Generally Speaking, Cohen-Macaulay condition is an open condition in a moduli. So in general, even if a special fiber is not Cohen Macaulay, we should not expect that generic fiber is not Cohen-Macaulay.
But here is a special case: if the Groebner degeneration of an irreducible subscheme of a product of projective spaces is not Cohen-Macaulay, under what conditions can we say that the original irreducible subscheme of a product of projective spaces is also not Cohen-Macaulay?
I will answer in the contrapositive. Let $X \subseteq \prod_i {\mathbb P}^{n_i}$ be irreducible of codimension $k$. If whenever $\sum k_i = k$, you can find subspaces $\prod_i {\mathbb P}^{n_i}$ that intersect $X$ in at most one point, then $X$ is called a "multiplicity-free subvariety".
In this case Brion has proven that any degeneration of $X$ must still be Cohen-Macaulay: http://arxiv.org/abs/math/0211028 and in particular, $X$ itself must be!

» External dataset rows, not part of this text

Si 10.393 -16.74 -9.704
Si 4.926 -16.624 -9.685
Si 5.995 -11.212 -9.659
Si 0.534 -11.109 -9.713
Si 3.277 -9.828 -9.722
Si 8.723 -9.765 -9.696
Si 2.218 -4.176 -9.71
N 10.764 -15.109 -9.458
C 10.92 -13.915 -9.475
N 2.871 -8.198 -9.478
C 2.71 -7.003 -9.469
C 8.202 -6.937 -9.47
N 0.119 -12.718 -9.403
N 8.372 -8.13 -9.443
N 2.537 -5.811 -9.393
N 8.037 -5.744 -9.44
N 5.26 -15.073 -9.197
N 5.708 -12.774 -9.174
N 6.133 -17.697 -8.964
N 8.881 -17.091 -8.956
N 4.791 -10.138 -8.96
N 10.251 -10.119 -8.956
N 0.694 -3.789 -8.96
N 2.045 -10.767 -8.948
N 7.526 -10.733 -8.945
N 3.415 -3.21 -8.948
Si 8.726 -16.73 -7.279
Si 2.207 -11.125 -7.281
Si 7.671 -11.112 -7.283
Si 4.937 -9.783 -7.296
Si 10.41 -9.777 -7.272
Si 0.535 -4.146 -7.288
Si 5.985 -4.125 -7.298
Si 3.259 -2.818 -7.295
N 2.822 -15.141 -6.972
N 8.374 -15.107 -6.998
C 2.709 -13.942 -7.021
C 8.213 -13.912 -7.017
N 2.564 -12.745 -6.98
N 5.28 -8.147 -7.007
C 5.455 -6.953 -7.046
N 0.143 -5.771 -7.02
N 5.628 -5.76 -7.018
N 8.091 -12.715 -6.949
N 7.503 -17.698 -6.535
N 0.69 -10.747 -6.526
N 6.166 -10.719 -6.522
N 3.424 -10.151 -6.53
N 8.893 -10.135 -6.531
N 2.044 -3.799 -6.529
N 4.762 -3.188 -6.52
Si 4.928 -16.737 -4.86
Si 0.53 -11.1 -4.851
Si 6.007 -11.096 -4.861
Si 3.268 -9.787 -4.862
Si 2.2 -4.144 -4.857
N 5.295 -15.11 -4.584
C 0.014 -13.922 -4.625
C 5.463 -13.916 -4.622
N 0.161 -12.726 -4.583
N 5.628 -12.722 -4.585
N 2.888 -8.161 -4.596
C 2.73 -6.966 -4.618
N 2.57 -5.772 -4.577
N 6.154 -17.697 -4.108
N 2.046 -10.742 -4.102
N 4.78 -10.139 -4.104
N 0.688 -3.786 -4.101
N 3.415 -3.176 -4.106
Si 2.198 -11.105 -2.423
Si 0.524 -4.133 -2.421
Si 3.258 -2.831 -2.427
N 2.898 -15.125 -2.172
C 2.721 -13.933 -2.202
N 2.543 -12.741 -2.185
N 0.146 -5.758 -2.161
N 0.69 -10.722 -1.682
N 2.041 -3.791 -1.675

A periodic cell (AsC24N96Si48, atomic moments summing to 0.5 μB), relaxed in r2SCAN:
169
Lattice="0 -13.9259 0 0 0 -14.5487 10.9346 -6.963 -7.2743" pbc="T T T"
N 10.739 -8.157 -21.574
C 10.909 -6.959 -21.61
N 10.238 -17.056 -21.087
Si 7.665 -18.109 -19.405
Si 10.381 -16.733 -19.398
Si 8.736 -9.826 -19.396
N 8.348 -8.197 -19.189
C 8.191 -7.002 -19.18
N 10.718 -15.095 -19.098
N 8.032 -5.808 -19.116
N 8.876 -17.129 -18.656
N 7.511 -10.777 -18.643
N 10.253 -10.155 -18.635
Si 8.72 -16.778 -16.976
Si 7.665 -11.136 -16.966
Si 4.934 -9.793 -16.978
Si 10.407 -9.803 -16.954
Si 5.984 -4.163 -16.98
N 8.342 -15.155 -16.708
C 8.182 -13.96 -16.732
N 8.021 -12.766 -16.699
N 5.323 -8.173 -16.724
N 10.768 -8.174 -16.694
C 5.456 -6.975 -16.744
N 5.589 -5.778 -16.701
N 7.504 -17.752 -16.237
N 10.24 -17.134 -16.239
N 6.152 -10.759 -16.222
N 8.895 -10.182 -16.213
N 3.417 -10.127 -16.226
N 4.784 -3.173 -16.224
Si 7.651 -18.124 -14.564
Si 10.398 -16.799 -14.558
Si 0.514 -11.081 -14.569
Si 3.275 -9.763 -14.554
Si 4.962 -16.738 -14.549
Si 5.998 -11.116 -14.546
Si 8.748 -9.832 -14.531
Si 2.259 -4.112 -14.523
N 10.788 -15.18 -14.286
N 5.393 -15.131 -14.288
C 5.499 -13.931 -14.311
N 0.139 -12.724 -14.317
N 5.608 -12.733 -14.271
N 8.404 -8.202 -14.259
N 2.972 -8.115 -14.277
C 8.205 -7.013 -14.305
C 2.865 -6.915 -14.289
N 8.009 -5.824 -14.291
N 2.755 -5.711 -14.241
N 6.144 -17.747 -13.8
N 8.875 -17.16 -13.834
N 7.515 -10.784 -13.789
N 2.029 -10.704 -13.814
N 10.257 -10.221 -13.784
N 4.784 -10.143 -13.802
N 0.728 -3.783 -13.768
N 3.44 -3.108 -13.786
Si 8.725 -16.82 -12.158
Si 7.67 -11.164 -12.114
Si 2.194 -11.078 -12.144
Si 10.42 -9.875 -12.106
Si 4.947 -9.789 -12.127
Si 5.983 -4.158 -12.117
Si 0.565 -4.136 -12.086
Si 3.287 -2.777 -12.104
N 8.369 -15.182 -11.918
C 8.207 -13.989 -11.91
C 2.74 -13.894 -11.885
N 2.562 -12.703 -11.893
N 5.336 -8.17 -11.853
C 5.459 -6.971 -11.875
N 2.917 -15.084 -11.815
N 8.031 -12.794 -11.849
N 10.842 -8.27 -11.816
C 0.016 -6.949 -11.782
N 5.581 -5.773 -11.833
N 0.241 -5.764 -11.72
N 7.497 -17.745 -11.379
N 10.194 -17.298 -11.414
N 6.156 -10.768 -11.375
N 0.68 -10.727 -11.392
N 8.897 -10.203 -11.36
N 3.421 -10.129 -11.387
N 2.074 -3.754 -11.357
N 4.793 -3.162 -11.363
N 10.873 -15.097 -10.09
Si 10.418 -16.72 -9.806
Si 7.694 -18.072 -9.701
Si 4.954 -16.745 -9.684
Si 0.53 -11.118 -9.721
Si 5.991 -11.11 -9.698
Si 3.259 -9.783 -9.709
Si 8.752 -9.809 -9.691
Si 2.227 -4.142 -9.687
C 5.465 -13.927 -9.453
N 0.172 -12.751 -9.484
C 2.744 -6.964 -9.469
C 8.256 -6.968 -9.463
C 0.003 -0.018 -9.479
N 5.326 -15.123 -9.402
N 5.604 -12.73 -9.441
N 2.871 -8.162 -9.441
N 8.424 -8.165 -9.444
N 2.614 -5.766 -9.439
N 8.097 -5.771 -9.421
C 10.925 -14.143 -9.27
N 8.902 -17.05 -8.977
N 2.044 -10.76 -8.971
N 4.775 -10.133 -8.956
N 6.174 -17.72 -8.95
N 7.509 -10.753 -8.942
N 10.263 -10.211 -8.937
N 0.703 -3.804 -8.941
N 3.441 -3.184 -8.933
As 10.757 -13.53 -7.469
Si 8.706 -16.751 -7.29
Si 2.202 -11.141 -7.299
Si 7.626 -11.122 -7.268
Si 4.906 -9.773 -7.276
Si 10.417 -9.808 -7.267
Si 0.555 -4.2 -7.269
Si 6 -4.154 -7.276
Si 3.271 -2.84 -7.256
N 2.605 -12.761 -7.064
N 2.863 -15.154 -6.974
C 2.734 -13.958 -7.048
C 7.974 -13.978 -7.01
N 7.746 -12.795 -7.011
N 5.235 -8.143 -7.023
C 0.025 -7.024 -7.044
C 5.414 -6.954 -7.048
N 0.201 -5.832 -7.028
N 5.582 -5.762 -7.015
N 8.209 -15.163 -6.943
N 0.68 -10.821 -6.552
N 7.53 -17.771 -6.54
N 6.144 -10.688 -6.51
N 3.402 -10.17 -6.532
N 8.912 -10.238 -6.515
N 2.066 -3.834 -6.512
N 4.796 -3.171 -6.519
Si 0.536 -11.204 -4.878
Si 5.989 -11.112 -4.851
Si 3.251 -9.815 -4.855
Si 4.937 -16.749 -4.841
Si 2.226 -4.197 -4.834
C 5.459 -13.934 -4.612
N 0.28 -12.855 -4.642
N 5.602 -12.738 -4.621
N 2.909 -8.189 -4.607
C 2.767 -6.996 -4.602
C 0.082 -0.115 -4.622
N 5.312 -15.129 -4.545
N 2.655 -5.796 -4.54
N 6.151 -17.734 -4.107
N 2.03 -10.775 -4.108
N 4.769 -10.164 -4.097
N 0.688 -3.911 -4.085
N 3.414 -3.179 -4.094
Si 2.192 -11.093 -2.424
Si 0.566 -4.215 -2.399
Si 3.268 -2.806 -2.419
C 2.72 -13.914 -2.17
N 2.896 -15.107 -2.15
N 2.543 -12.721 -2.126
N 0.267 -5.864 -1.969
N 0.681 -10.693 -1.684
N 2.065 -3.784 -1.652

A periodic cell (AsC24N96Si48, charge +2, atomic moments summing to 0.6 μB), relaxed in r2SCAN:
169
Lattice="0 -13.9259 0 0 0 -14.5487 10.9346 -6.963 -7.2743" pbc="T T T"
N 10.774 -8.128 -21.554
N 10.235 -17.09 -21.086
Si 7.658 -18.104 -19.405
Si 10.347 -16.759 -19.418
Si 8.7 -9.803 -19.41
N 10.638 -15.016 -19.199
N 8.417 -8.176 -19.098
C 8.237 -6.984 -19.148
N 8.074 -5.79 -19.133
N 8.866 -17.107 -18.651
N 7.499 -10.77 -18.656
N 10.201 -10.247 -18.637
Si 8.711 -16.77 -16.962
Si 7.672 -11.128 -16.978
Si 4.947 -9.825 -17.014
Si 10.386 -9.793 -16.969
Si 5.989 -4.191 -16.973
N 10.803 -8.17 -16.81
C 5.45 -7.002 -16.75
N 8.354 -15.143 -16.702
C 8.201 -13.947 -16.735
N 8.069 -12.749 -16.717
N 5.287 -8.196 -16.747
N 5.597 -5.806 -16.679
N 3.439 -10.227 -16.268
N 7.503 -17.748 -16.223
N 10.233 -17.134 -16.229
N 6.161 -10.767 -16.231
N 8.884 -10.147 -16.224
N 4.776 -3.203 -16.233
Si 10.395 -16.77 -14.553
Si 4.945 -16.723 -14.575
Si 0.537 -11.084 -14.555
Si 5.992 -11.098 -14.553
Si 3.288 -9.808 -14.63
N 2.909 -8.108 -14.644
Si 2.2 -4.079 -14.569
Si 7.657 -18.09 -14.542
Si 8.726 -9.794 -14.545
C 2.734 -6.944 -14.511
N 5.3 -15.099 -14.313
N 10.777 -15.146 -14.3
C 0.027 -13.899 -14.287
C 5.434 -13.901 -14.321
N 5.558 -12.703 -14.264
N 8.364 -8.169 -14.291
C 8.18 -6.978 -14.298
N 0.228 -12.71 -14.223
N 7.987 -5.789 -14.24
N 2.575 -5.759 -14.148
N 6.142 -17.693 -13.802
N 8.881 -17.123 -13.806
N 7.502 -10.756 -13.8
N 2.038 -10.631 -13.802
N 10.243 -10.16 -13.8
N 4.776 -10.084 -13.813
N 0.682 -3.754 -13.814
N 3.419 -3.145 -13.8
Si 8.727 -16.762 -12.13
Si 7.662 -11.134 -12.128
Si 2.219 -10.977 -12.127
Si 4.973 -9.753 -12.129
Si 10.4 -9.806 -12.121
Si 5.985 -4.104 -12.129
Si 0.551 -4.039 -12.144
Si 3.3 -2.68 -12.142
C 0.133 -6.954 -11.953
As 2.725 -6.089 -12.022
N 8.336 -15.146 -11.854
N 2.936 -14.985 -11.903
C 8.182 -13.951 -11.891
C 2.781 -13.788 -11.906
N 8.024 -12.757 -11.866
N 2.63 -12.593 -11.853
N 5.484 -8.145 -11.893
C 10.922 -6.992 -11.893
C 5.547 -6.944 -11.912
N 0.719 -5.831 -11.936
N 5.499 -5.73 -11.875
N 10.778 -8.188 -11.85
N 7.504 -17.739 -11.384
N 10.243 -17.125 -11.387
N 6.139 -10.766 -11.38
N 0.701 -10.622 -11.377
N 8.88 -10.163 -11.383
N 3.424 -9.982 -11.371
N 2.037 -3.616 -11.362
N 4.774 -3.127 -11.37
N 2.608 -5.751 -9.77
Si 7.663 -18.095 -9.707
Si 10.396 -16.765 -9.714
Si 4.951 -16.728 -9.681
Si 0.533 -11.094 -9.719
Si 5.999 -11.113 -9.699
Si 3.285 -9.761 -9.665
Si 8.729 -9.795 -9.712
Si 2.198 -4.048 -9.684
C 0.026 -13.936 -9.567
N 0.196 -12.742 -9.565
C 8.19 -6.985 -9.466
N 5.31 -15.114 -9.391
N 10.765 -15.14 -9.434
C 5.456 -13.918 -9.431
C 10.918 -13.946 -9.449
N 5.596 -12.723 -9.407
N 8.352 -8.178 -9.429
C 2.761 -6.932 -9.434
N 8.019 -5.792 -9.443
N 2.922 -8.103 -9.267
N 6.149 -17.727 -8.957
N 8.883 -17.129 -8.96
N 7.519 -10.772 -8.96
N 2.046 -10.724 -8.967
N 4.796 -10.117 -8.95
N 10.252 -10.137 -8.96
N 0.682 -3.795 -8.946
N 3.433 -3.175 -8.922
Si 8.706 -16.758 -7.293
Si 2.198 -11.121 -7.288
Si 7.676 -11.129 -7.286
Si 4.949 -9.799 -7.26
Si 10.378 -9.741 -7.298
Si 0.524 -4.165 -7.262
Si 5.99 -4.169 -7.279
Si 3.266 -2.823 -7.237
N 2.57 -12.747 -7.058
C 0 -6.99 -7.056
N 2.871 -15.136 -6.977
N 8.331 -15.138 -7.012
C 2.723 -13.941 -7.044
C 8.203 -13.94 -7.041
N 8.097 -12.739 -6.994
N 5.334 -8.184 -6.965
C 5.473 -6.987 -7.019
N 0.173 -5.796 -7.045
N 5.602 -5.789 -7.02
N 7.509 -17.743 -6.532
N 0.681 -10.776 -6.541
N 6.157 -10.793 -6.537
N 3.42 -10.159 -6.543
N 8.88 -10.133 -6.537
N 2.048 -3.823 -6.528
N 4.785 -3.194 -6.519
Si 5.993 -11.159 -4.864
Si 0.517 -11.141 -4.866
Si 3.255 -9.819 -4.863
Si 4.939 -16.781 -4.841
Si 2.197 -4.19 -4.849
C 5.475 -13.974 -4.598
N 0.128 -12.759 -4.601
N 5.639 -12.78 -4.587
N 2.88 -8.201 -4.575
C 2.721 -7.007 -4.607
N 2.56 -5.812 -4.576
N 5.315 -15.167 -4.544
N 6.147 -17.769 -4.102
N 2.039 -10.798 -4.124
N 4.775 -10.186 -4.131
N 0.68 -3.827 -4.103
N 3.418 -3.22 -4.11
Si 2.185 -11.164 -2.454
Si 0.515 -4.174 -2.429
Si 3.267 -2.849 -2.446
C 2.692 -13.979 -2.191
N 2.519 -12.788 -2.163
N 2.854 -15.173 -2.148
N 0.146 -5.788 -2.107
N 0.687 -10.761 -1.684
N 2.055 -3.84 -1.691

A periodic cell (AsC12N48Si24, charge +1), relaxed in r2SCAN:
85
Lattice="10.9346 0 0 5.4673 -6.963 -7.2743 5.4673 6.963 -7.2743" pbc="T T T"
C 16.459 0.006 -14.281
N 19.131 1.267 -11.996
C 13.627 -0.108 -11.878
N 13.443 1.083 -11.878
N 13.804 -1.297 -11.807
C 19.204 0.066 -11.791
N 19.32 -1.123 -11.641
Si 14.228 4.087 -9.758
Si 7.691 -4.14 -9.706
Si 13.184 -4.136 -9.688
Si 10.446 -2.822 -9.667
Si 15.891 -2.796 -9.718
Si 11.487 2.808 -9.666
Si 16.946 2.834 -9.684
Si 8.755 4.163 -9.662
N 16.26 -1.17 -9.519
C 16.396 0.026 -9.492
C 11.009 -0.021 -9.372
N 11.175 1.175 -9.36
N 16.535 1.221 -9.417
N 10.85 -1.217 -9.317
N 17.111 -3.746 -8.953
N 15.726 3.831 -8.951
N 11.658 -3.847 -8.945
N 8.92 -3.201 -8.944
N 14.373 -3.139 -8.935
N 7.533 3.168 -8.94
N 13 3.243 -8.929
N 10.272 3.786 -8.927
Si 5.987 -4.106 -7.293
Si 11.515 -4.135 -7.253
Si 8.724 -2.881 -7.267
Si 14.231 -2.689 -7.268
Si 7.673 2.757 -7.27
Si 10.397 4.152 -7.253
Si 15.959 4.2 -7.267
As 14.355 -6.028 -7.232
N 16.244 -5.739 -7.164
Si 13.204 2.942 -7.244
C 16.111 6.878 -7.206
N 13.974 -1.043 -7.064
N 5.728 5.763 -7.134
N 11.403 -5.812 -6.967
C 8.17 -0.078 -7.025
C 13.808 0.151 -7.028
N 8.021 1.119 -7.039
N 10.632 5.821 -6.993
N 8.312 -1.276 -6.95
N 13.662 1.345 -6.939
N 7.509 -3.897 -6.538
N 12.968 -3.582 -6.483
N 10.234 -3.262 -6.528
N 15.73 -3.14 -6.506
N 6.153 3.12 -6.513
N 11.674 3.257 -6.512
N 8.904 3.704 -6.514
N 14.393 3.991 -6.513
Si 7.662 -4.249 -4.854
Si 10.41 -2.858 -4.867
Si 11.515 2.807 -4.858
Si 13.169 -4.044 -4.835
Si 4.983 -2.81 -4.818
Si 5.993 2.793 -4.831
Si 8.748 4.063 -4.847
Si 14.243 4.223 -4.801
C 10.965 -0.029 -4.679
N 11.207 1.154 -4.662
N 5.44 -1.209 -4.561
N 10.716 -1.211 -4.645
C 5.485 -0.004 -4.565
N 5.54 1.2 -4.493
N 6.166 -3.836 -4.084
N 11.651 -3.778 -4.085
N 8.917 -3.307 -4.126
N 3.453 -3.118 -4.071
N 7.543 3.07 -4.094
N 13.024 3.205 -4.106
N 10.262 3.719 -4.092
N 4.833 3.841 -4.083
N 8.33 -1.195 -2.516
C 8.291 -0.019 -2.377
C 2.721 0.004 -2.153
N 2.923 -1.182 -2.114
N 2.514 1.192 -2.131
N 8.317 1.188 -2.054

A periodic cell (AsC12N48Si24, charge +1), relaxed in r2SCAN:
85
Lattice="10.9346 0 0 5.4673 -6.963 -7.2743 5.4673 6.963 -7.2743" pbc="T T T"
C 10.881 0.005 -14.297
As 16.437 -0.836 -12.204
N 19.17 -1.162 -11.919
N 14.401 -1.128 -11.939
C 13.853 0.001 -11.929
C 19.229 0.05 -11.917
N 13.368 1.088 -11.871
N 19.249 1.255 -11.864
N 17.066 3.014 -11.365
Si 7.657 -4.137 -9.69
Si 13.101 -4.069 -9.72
Si 15.853 -2.921 -9.695
Si 10.338 -2.729 -9.722
N 16.286 -1.245 -9.71
Si 16.916 2.749 -9.663
Si 11.437 2.877 -9.692
Si 8.674 4.178 -9.686
Si 14.199 4.178 -9.714
N 10.592 -1.079 -9.517
C 16.406 -0.055 -9.462
C 10.856 0.093 -9.453
N 16.536 1.127 -9.25
N 11.113 1.264 -9.336
N 11.626 -3.592 -8.972
N 12.945 3.271 -8.955
N 15.702 3.766 -8.961
N 10.215 3.852 -8.965
N 17.081 -3.81 -8.911
N 8.859 -3.16 -8.931
N 14.337 -3.156 -8.926
N 7.507 3.13 -8.946
N 11.008 -5.735 -7.493
Si 11.445 -4.082 -7.344
Si 14.162 -2.8 -7.252
Si 7.646 2.796 -7.263
Si 13.114 2.836 -7.3
Si 10.382 4.138 -7.292
Si 15.842 4.148 -7.287
C 10.877 -6.889 -7.221
Si 5.951 -4.151 -7.24
Si 8.695 -2.833 -7.247
C 13.634 0.014 -7.065
N 13.531 1.213 -7.108
N 5.535 -5.76 -6.962
N 13.742 -1.187 -6.976
C 8.189 -0.011 -6.972
N 5.289 5.769 -7.013
N 10.772 5.821 -6.959
N 8.335 -1.209 -6.947
N 8.044 1.187 -6.932
N 7.485 -3.83 -6.509
N 12.945 -3.815 -6.526
N 10.209 -3.243 -6.507
N 15.686 -3.136 -6.508
N 6.125 3.182 -6.535
N 11.592 3.181 -6.529
N 8.871 3.797 -6.533
N 14.32 3.8 -6.535
Si 11.463 2.709 -4.863
Si 5.941 2.878 -4.852
Si 14.137 4.168 -4.867
Si 7.606 -4.165 -4.837
Si 13.151 -4.15 -4.84
Si 10.401 -2.924 -4.827
Si 4.897 -2.753 -4.832
Si 8.771 4.067 -4.849
N 11.295 1.034 -4.737
N 5.316 -1.14 -4.563
C 11.034 -0.138 -4.645
C 5.46 0.059 -4.579
N 10.8 -1.315 -4.508
N 5.616 1.254 -4.53
N 6.105 -3.769 -4.102
N 8.876 -3.283 -4.09
N 3.358 -3.079 -4.102
N 12.934 3.202 -4.091
N 7.431 3.341 -4.103
N 4.718 3.845 -4.117
N 10.142 3.443 -4.016
N 8.413 -1.13 -2.263
C 8.188 0.057 -2.288
N 7.961 1.244 -2.269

The case of the diagonal was studied by Cartwright and Sturmfels: http://arxiv.org/abs/0901.0212
Just to add one comment (which may well follow from Allen's answer): if the degeneration is regular in codimension 1 yet has a point of codimension > 1 (i.e., the generic point of an irreducible closed subset of codimension > 1) at which it is both locally reduced and locally disconnected (i.e., removing the irreducible closed subset locally disconnects the degeneration), then the generic fiber should not be Cohen-Macaulay.